The Casquet of Literature
I want to write something about Emerson’s poem “The Romany Girl,” which was first published in the first issue of Atlantic Monthly (1857), then in Emerson’s second and last book of poems, May-Day and Other Pieces (1867). The poem was subsequently reprinted in a variety of contexts, including the British anthology illustrated on the left. The title of that anthology and the title page for the first volume, the one in which “The Romany Girl” appeared, are so suggestive of Emerson’s fate as a poet, that I thought I’d savor the image while preparing my notes on the poem.

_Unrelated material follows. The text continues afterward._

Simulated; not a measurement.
{"formula": "Ag14AlSn", "space_group": "Amm2", "property": "Mössbauer parameters", "of": {"nucleus": "119Sn"}, "method": {"name": "r²SCAN", "program": "dft", "known_error": "In our tests its isomer shifts missed 27 measured ones by 0.12 mm/s on average, and its splittings were typically a quarter off, and too large for tin(II)."}, "notes": ["The parameters are for atoms at rest. Velocities are for the γ ray of 23.87 keV.", "The isomer shift is against CaSnO₃ or SnO₂, from the density at the nucleus by a straight line that is fitted to the measured shifts of 27 sites. How well it ranks similar crystals hasn't been tested.", "Spin–orbit coupling is left out, which can move the gradients at and beside Sn. In our tests it moved some heavy elements' by next to nothing, and Bi's in Bi₂Se₃ by over half.", "The remaining notes are on the crystal's structure and ground state.", "r²SCAN puts grey tin, the reference for Sn, about 0.1 eV per atom too far below white tin, the metal (against the real difference in Mehl et al., arXiv:2010.07168). So a metal's formation energy can be about 0.1 eV too high for each Sn atom, as our fit to measured intermetallics also finds, with a wide scatter. That changes its energy above the hull only where elemental Sn is a competing phase."], "caution": "Some of these results are doubtful; see the notes after them.", "values": {"sites": {"Sn": {"isomer_shift_mm_per_s": 2.07, "quadrupole_splitting_mm_per_s": null}}}, "structure": {"cell": {"a": 9.489, "b": 5.879, "c": 10.077}, "sites": [["Ag", "2a", 0, 0, 0], ["Ag", "2a", 0, 0, 0.5004], ["Ag", "4c", 0.2442, 0, 0.1671], ["Ag", "4c", 0.252, 0, 0.6695], ["Ag", "4d", 0, 0.2481, 0.75], ["Ag", "4e", 0.5, 0.2485, 0.0846], ["Ag", "8f", 0.2487, 0.2456, 0.9182], ["Al", "2b", 0.5, 0, 0.8339], ["Sn", "2b", 0.5, 0, 0.3349]], "relaxed_in": "r²SCAN", "starting_structure": "a calculated one from the Alexandria database"}, "ground_state": {"method": "r²SCAN", "program": "dft", "energy_above_hull_meV_per_atom": 34, "magnetic_order": "none"}, "notes_on_the_results": {"notes": ["At Sn the quadrupole splitting comes out as 0.08 mm/s in size. That isn't given as a value, since a coarser mesh of k-points changes it by 0.07 mm/s."]}, "run_times": {"this_property": ["r²SCAN single point with electric field gradients, 2 runs (16 atoms): 31 s (336 k-points) and 52 s (847 k-points) on 16 vCPUs (Intel Xeon)."]}}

Emerson is hardly the only poet buried in literature, but he at least is remembered from time to time, his casket lifted up and admired, for its craftsmanship and sturdiness, perhaps, or out of fondness for the memory of his prose. But what of those poets who were simply tumbled into the earth, buried without even a stone to mark their brief time under the sun? What sort of casket has literature given them?
In asking this question, I’m reminded of the story of McDonald Clarke, the mad poet of Broadway, whose funeral was attended by Lydia Maria Child and Walt Whitman. He died penniless, but friends arranged for his burial in Green-Wood Cemetery in Brooklyn, and raised money for an obelisk, which is still standing today, though none of his works remain in print.
I’d like to write about Clarke too someday.